Landscape architects Sikora Wells Appel and Knolltop Nursery joined with Community Bikes and Boards to create a pop-up beach scene on Kings Highway and celebrate the creative re-use of parking spaces.
By Matt Skoufalos | September 16, 2016
On Friday, cities around the world will participate in PARK(ing) Day, a volunteer event dedicated to transforming metered parking spaces into temporary public places.
Begun in San Francisco 11 years ago by the Rebar group, the event intends “to explore the range of possible activities” for the “short-term lease” of a parking space, “and to provoke a critical examination of the values that generate the form of urban public space.”
On Friday, a trio of Haddonfield businesses will collaborate to bring the event to South Jersey for the first time, showing off the potential of the broad streets of its Kings Highway downtown shopping district.
Landscape architect Joseph Sikora said he’d first heard of PARK(ing) Day in Philadelphia when his firm, Sikora Wells Appel, was still located there. Although the concept is typically implemented in urban settings, he thought it “would probably be a fresh idea” in Haddonfield.
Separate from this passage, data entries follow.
# ML estimates for known or invented materials

K2AgAlSn4 in P2_1, #4, temperature: 300 / ML-r2SCAN meta-GGA / isotope-pure κ_ph at T = 300 K, averaged over directions (BTE, r2SCAN): 0.73 W/mK
Co6Si2Sn4As3P9 in P-1, #2 / ML-r2SCAN meta-GGA / isotope-pure κ_ph at T = 300 K, averaged over directions (BTE, r2SCAN): 7.7 W/mK
PrEr9Tm2Pt2Sn7Ge3O42 in P-3m1, temperature: 300 / ML-r2SCAN meta-GGA / isotope-pure κ_ph at T = 300 K, averaged over directions (BTE, r2SCAN): 3.13 W/mK
BaNiF6 in R-3m, #166, calculated at 300 K / ML-r2SCAN meta-GGA / lattice thermal conductivity without isotope scattering: 2.39 W/mK
CsLi6IrO6 in R-3m, #166, calculated at 300 K / ML-r2SCAN meta-GGA / lattice thermal conductivity without isotope scattering: 5.9 W/mK
Ca2Fe2TaN5 in Pnnm, #58, calculated at 300 K / ML-r²SCAN+rVV10 / lattice thermal conductivity without isotope scattering: 5.3 W/mK
Mg3Sc2S6 in I4/mmm, #139, calculated at 300 K / ML-r²SCAN+rVV10 / lattice thermal conductivity without isotope scattering: 4.7 W/mK
FeCr8Mo7F48 in P2_12_12_1, #19, calculated at 300 K / ML-r²SCAN+U / lattice thermal conductivity without isotope scattering: 2.36 W/mK
Li2In6As4SeS3 in P21/m, temperature: 300 / ML-r²SCAN+rVV10 / isotope-pure κ_ph at T = 300 K, averaged over directions (BTE, r2SCAN): 4.8 W/mK
Ba3C4N2 in P2_1/c, #14, calculated at 300 K / ML-r2SCAN meta-GGA / lattice thermal conductivity without isotope scattering: 1.40 W/mK
YMg4TaVInN8 in Pmn21 / ML-r2SCAN meta-GGA / isotope-pure κ_ph at T = 300 K, averaged over directions (BTE, r2SCAN): 18.8 W/mK
In9Te10Au3Se5 in P-42m, #111 / ML-r²SCAN+rVV10 / isotope-pure κ_ph at T = 300 K, averaged over directions (BTE, r2SCAN): 0.36 W/mK
HfInGaC2O8 in R-3, #148, calculated at 300 K / ML-r²SCAN+U / lattice thermal conductivity without isotope scattering: 1.63 W/mK
Be2SnZrSb4 in I-4, #82 / ML-r2SCAN meta-GGA / isotope-pure κ_ph at T = 300 K, averaged over directions (BTE, r2SCAN): 12.5 W/mK
CuTaO3 in Pnma, #62, calculated at 300 K / ML-r2SCAN meta-GGA / lattice thermal conductivity without isotope scattering: 3.7 W/mK
Zn2Pt3O8 in C2/m, temperature: 300 / ML-r2SCAN meta-GGA / isotope-pure κ_ph at T = 300 K, averaged over directions (BTE, r2SCAN): 22.3 W/mK
Sr3Y2P4 in P41, at 300 K / ML-r²SCAN+rVV10 / lattice thermal conductivity without isotope scattering: 1.98 W/mK
C11H12O2 in P-1, #2 / ML-r2SCAN meta-GGA / isotope-pure κ_ph at T = 300 K, averaged over directions (BTE, r2SCAN): 1.63 W/mK
C19H15N3O2 in P-1, #2, calculated at 300 K / ML-r²SCAN+U / lattice thermal conductivity without isotope scattering: 1.64 W/mK
Hf(CO3)2 in P-3, #147, calculated at 300 K / ML-r2SCAN meta-GGA / lattice thermal conductivity without isotope scattering: 2.25 W/mK
TmGaO3 in Pnma, #62, calculated at 300 K / ML-r²SCAN+U / lattice thermal conductivity without isotope scattering: 6.5 W/mK
ZrTa(PO4)2 in P2_1/m, #11, calculated at 300 K / ML-r2SCAN meta-GGA / lattice thermal conductivity without isotope scattering: 5.9 W/mK
Ba3SnO5 in I4/mcm / ML-r2SCAN meta-GGA / isotope-pure κ_ph at T = 300 K, averaged over directions (BTE, r2SCAN): 1.16 W/mK
LaDy3Se6 in P2_1/m, #11, calculated at 300 K / ML-r2SCAN meta-GGA / lattice thermal conductivity without isotope scattering: 2.26 W/mK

# A fitted model's guesses for real and hypothetical materials (not calculations)

Calculations on PuRb2Cl6 [Cmc21] with ML-r²SCAN+U+rVV10 yield a net moment of 0.448 μB/atom.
Learned estimates of DFT results (not simulated directly)

With ML-r²SCAN+rVV10, we obtain for Ag2GaIO6 (space group R3) a bulk modulus K of 110 GPa.

With ML-r²SCAN+U, we obtain for bismuth calcium sulfide (Bi₂CaS₁₂) (space group P1) a bulk modulus K of 18.0 GPa.

Calculations on Y₄TiSn₂Se₃S₂ (space group I4₁/amd) with ML-r2SCAN yield a bulk modulus K of 75 GPa.

Calculations on Lu₈Nb₃V₃Te₆S₆ (space group P3) with ML-r²SCAN+rVV10 yield a bulk modulus K of 88 GPa.

Calculations on gallium tin rhodium fluoride (Ga₇Sn₈RhF₄₀) (space group P1̄) with ML-r2SCAN yield a bulk modulus K of 27.9 GPa.

Calculations on PdMo₂In₄ intermetallic (space group R3̄m) with ML-r2SCAN yield a bulk modulus K of 111 GPa.

Calculations on BaZr₆PtPb intermetallic (space group P6̄2m) with ML-r2SCAN yield a bulk modulus K of 71 GPa.

With ML-r²SCAN+U, we obtain for MgNi7Al16O32 (space group Cm) a bulk modulus K of 200 GPa.

With ML-r2SCAN, we obtain for Th₅ScCdPt₄ intermetallic (space group R3̄m) a bulk modulus K of 98 GPa.

With ML-r2SCAN, we obtain for cerium zirconium nitride (Ce₂ZrN₄) (space group Cmce) a bulk modulus K of 184 GPa.

Calculations on Bi7Pb3O2 (space group Cmmm) with ML-r2SCAN yield a bulk modulus K of 39.5 GPa.

With ML-r²SCAN+rVV10, we obtain for Ba2TiSe5 (space group P21/c) a bulk modulus K of 33.3 GPa.

Calculations on strontium indium nitride (SrIn₂N₂) (space group P3̄) with ML-PBEsol yield a bulk modulus K of 89 GPa.

Calculations on Y₃Ir₂AuIn₃ intermetallic (space group P6̄2m) with ML-r2SCAN yield a bulk modulus K of 109 GPa.

Calculations on Ca2TiO4 (space group P-42m) with ML-r2SCAN yield a bulk modulus K of 85 GPa.

Calculations on Ca₃Zn₃Y₂ intermetallic (space group Cmcm) with ML-r2SCAN yield a bulk modulus K of 35.5 GPa.

With ML-r2SCAN, we obtain for Ca₆AuZn₅ intermetallic (space group Cmmm) a bulk modulus K of 39.5 GPa.

Calculations on titanium vanadium cobalt antimonide (TiVCo₂Sb₂) (space group R3m) with ML-r2SCAN yield a bulk modulus K of 147 GPa.

With ML-r2SCAN, we obtain for cesium iron tungsten oxide (Cs₄FeWO₈) (space group P2₁/m) a bulk modulus K of 22.8 GPa.

Calculations on hafnium titanium indium nitride (HfTiInN) (space group P3̄m1) with ML-LDA yield a bulk modulus K of 164 GPa.

Calculations on nickel zinc silicide (Ni₂ZnSi) (space group Fm3̄m) with ML-r2SCAN yield a bulk modulus K of 199 GPa.

Calculations on Cu(VF₆)₂ (space group Ia3̄) with ML-r²SCAN+rVV10 yield a bulk modulus K of 25.9 GPa.

Calculations on potassium mercury chloride (K₆HgCl₈) (space group Fm3̄m) with ML-r²SCAN+rVV10 yield a bulk modulus K of 18.6 GPa.

With ML-r2SCAN, we obtain for Pt₃BiSbSe₂ (space group C2/m) a bulk modulus K of 79 GPa.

A fitted model's guesses for real and hypothetical materials (not simulated directly)

We ran ML-r²SCAN on the (100) surface of LiReO4 in P42/nmc and found that its VBM depth below vacuum is 8.46 eV.
When the (112) face of NaGeNbO$_5$ in Cc, monoclinic is calculated with ML-r²SCAN+rVV10, the VBM depth below vacuum is 6.81 eV.
We ran ML-r²SCAN+rVV10 on the (100) face of HfCa$_4$N$_4$ in P-1, triclinic and found that its VBM depth below vacuum is 2.48 eV.
We ran ML-r²SCAN on the (010) face of Hg$_2$TlKS$_4$ in I222, orthorhombic and found that its VBM depth below vacuum is 6.36 eV.
When the (101) face of SAlCl$_4$ in P-42c, tetragonal is calculated with ML-r²SCAN+rVV10, the VBM depth below vacuum is 7.32 eV.
When the (11-20) face of MoGa$_7$N$_9$ in P6$_3$mc, hexagonal is calculated with ML-r²SCAN+rVV10, the VBM depth below vacuum is 5.67 eV.
When the (100) face of PtBa$_2$H$_4$ in Pnma, orthorhombic is calculated with ML-r²SCAN+rVV10, the VBM depth below vacuum is 3.11 eV.
We ran ML-r²SCAN+rVV10 on the (0001) face of InSb$_3$F$_{18}$ in P-3c1, trigonal and found that its VBM depth below vacuum is 10.27 eV.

Formula & Functional & Remark & Result \\
\hline
Fd-3m La2Zr2O7(110) on Fm-3m LiI(100), fit 2 & ML-r²SCAN+rVV10 with HSE06 band edges & - & valence band offset (La$_{2}$Zr$_{2}$O$_{7}$ relative to LiI) -1.29 eV \\
P-421m BaS3(100) on F-43m GaAs(110) & ML-r²SCAN+rVV10 with HSE06 band edges & - & valence band offset (BaS$_{3}$ relative to GaAs) -1.14 eV \\
P-4m2 InGaSb$_{2}$(001) [zincblende (100)] on P6$_{3}$mc CdBr$_{2}$(0001) [4H polytype] & ML-r²SCAN+rVV10 with HSE06 band edges & - & valence band offset (InGaSb$_{2}$ relative to CdBr$_{2}$) 3.73 eV \\
F-43m InAs(110) on I4$_{1}$/amd TiO$_{2}$(112) & ML-r²SCAN+rVV10 with HSE06 band edges & - & valence band offset (InAs relative to TiO$_{2}$) 2.98 eV \\
P3221 SiO2(10-11) on Fd-3m Y2Ti2O7(100) & ML-r²SCAN+rVV10 with HSE06 band edges & - & valence band offset (SiO$_{2}$ relative to Y$_{2}$Ti$_{2}$O$_{7}$) -1.10 eV \\
P4/nmm SrTiN$_{2}$(001) on Fm-3m MgO(100), coincidence cell 2 & ML-r²SCAN+rVV10 with HSE06 band edges & - & valence band offset (SrTiN$_{2}$ relative to MgO) 2.26 eV \\
Ibam SiS$_{2}$(010) on Fd-3m Ge(110), coincidence cell 2 & ML-r²SCAN+rVV10 with HSE06 band edges & - & valence band offset (SiS$_{2}$ relative to Ge) -2.47 eV \\
P4/mmm K$_{2}$PdCl$_{4}$(001) on Pnma YScO$_{3}$(001) & ML-r²SCAN+rVV10 with HSE06 band edges & - & valence band offset (K$_{2}$PdCl$_{4}$ relative to YScO$_{3}$) -0.63 eV \\
P6$_{3}$/mmc MoS$_{2}$(0001) on R-3m SnSb$_{2}$Te$_{4}$(0001) & ML-r²SCAN+rVV10 with HSE06 band edges & - & valence band offset (MoS$_{2}$ relative to SnSb$_{2}$Te$_{4}$) -0.89 eV \\
C2/c LaNbO4(22-1) on I41/amd HfSiO4(101) & ML-r²SCAN+rVV10 with HSE06 band edges & - & valence band offset (LaNbO$_{4}$ relative to HfSiO$_{4}$) 0.05 eV \\
P42/ncm AuI(001) on R-3c Al2O3(01-12) & ML-r²SCAN+rVV10 with HSE06 band edges & - & valence band offset (AuI relative to Al$_{2}$O$_{3}$) 2.69 eV \\
Pnma SrSnO$_{3}$(010) on I4$_{1}$/amd HfSiO$_{4}$(100) & ML-r²SCAN+rVV10 with HSE06 band edges & - & valence band offset (SrSnO$_{3}$ relative to HfSiO$_{4}$) 0.59 eV \\
Pm-3m CsCl(110) on P2$_{1}$3 FeSi(100), coincidence cell 3 & ML-r²SCAN+rVV10 with HSE06 band edges & - & valence band offset (CsCl relative to FeSi) -3.27 eV \\
R-3m CdCN$_{2}$(11-20) on I4$_{1}$/amd TiO$_{2}$(112) & ML-r²SCAN+rVV10 with HSE06 band edges & - & valence band offset (CdCN$_{2}$ relative to TiO$_{2}$) 1.82 eV \\
Fm-3m Mg2Si(110) on P63mc AlN(11-20) & ML-r²SCAN+rVV10 with HSE06 band edges & - & valence band offset (Mg$_{2}$Si relative to AlN) 3.01 eV \\
F-43m AlAs(110) on P4/nmm LaOF(001) & ML-r²SCAN+rVV10 with HSE06 band edges & - & valence band offset (AlAs relative to LaOF) 2.92 eV \\
C2/c NdNbO4(010) on Fm-3m SrSe(100) & ML-r²SCAN+rVV10 with HSE06 band edges & 4f levels left out & valence band offset (NdNbO$_{4}$ relative to SrSe) -2.85 eV \\
Fm-3m LiBr(100) on Fm-3m CsH(100) & ML-r²SCAN+rVV10 with HSE06 band edges & - & valence band offset (LiBr relative to CsH) -2.13 eV \\
P63mc CdSe(11-20) on Fm-3m CaTe(100) & ML-r²SCAN+rVV10 with HSE06 band edges & - & valence band offset (CdSe relative to CaTe) -0.62 eV \\
F-43m CuBr(100) on Fd-3m Si(111) & ML-r²SCAN+rVV10 with HSE06 band edges & - & valence band offset (CuBr relative to Si) -0.39 eV \\
Fm-3m NaBr(100) on I-42d CuInS2(110) & ML-r²SCAN+rVV10 with HSE06 band edges & - & valence band offset (NaBr relative to CuInS$_{2}$) -2.15 eV \\
P-62m NaO(10-10) on Pm-3m LaAlO$_{3}$(110) & ML-r²SCAN+rVV10 with HSE06 band edges & - & valence band offset (NaO relative to LaAlO$_{3}$) 0.24 eV \\
P2$_{1}$/m HfS$_{3}$(001) on R-3m RbSmO$_{2}$(10-14) & ML-r²SCAN+rVV10 with HSE06 band edges & 4f levels left out & valence band offset (HfS$_{3}$ relative to RbSmO$_{2}$) -0.92 eV \\
I-42d CuAlS2(101) on P63/mmc SrCuAs(0001) & ML-r²SCAN+rVV10 with HSE06 band edges & - & valence band offset (CuAlS$_{2}$ relative to SrCuAs) -2.48 eV \\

Sikora pitched the idea to Community Bikes and Boards owner Rob Everitt, and brought in Al Masullo of Knolltop Nursery to help execute it. Haddonfield borough commissioners gave the project their blessing, and the team went to work.
“Everyone was totally excited about it,” Sikora said.
Based on the idea that sand offers dramatic and inexpensive ground cover, the concept for the space is a 41-foot, pop-up beach.
Everitt sourced wood pallets to build a makeshift boardwalk, and Knolltop added dune grass for ornamentation.
Sikora purchased a four-feet-high wooden snow fence, and enhanced it with vinyl graphics.
The group rounded out the look with beach chairs, umbrellas, and coolers.
Without a dedicated budget—all three businesses are volunteering their time, labor, and materials—keeping costs and set-up/clean-up minimal was a priority for the one-day project.
“We have zero dollars,” Sikora said. “We’re creative in terms of recycling parts or getting them for free. That’s how you do it. If you have to buy everything for this, it doesn’t work.”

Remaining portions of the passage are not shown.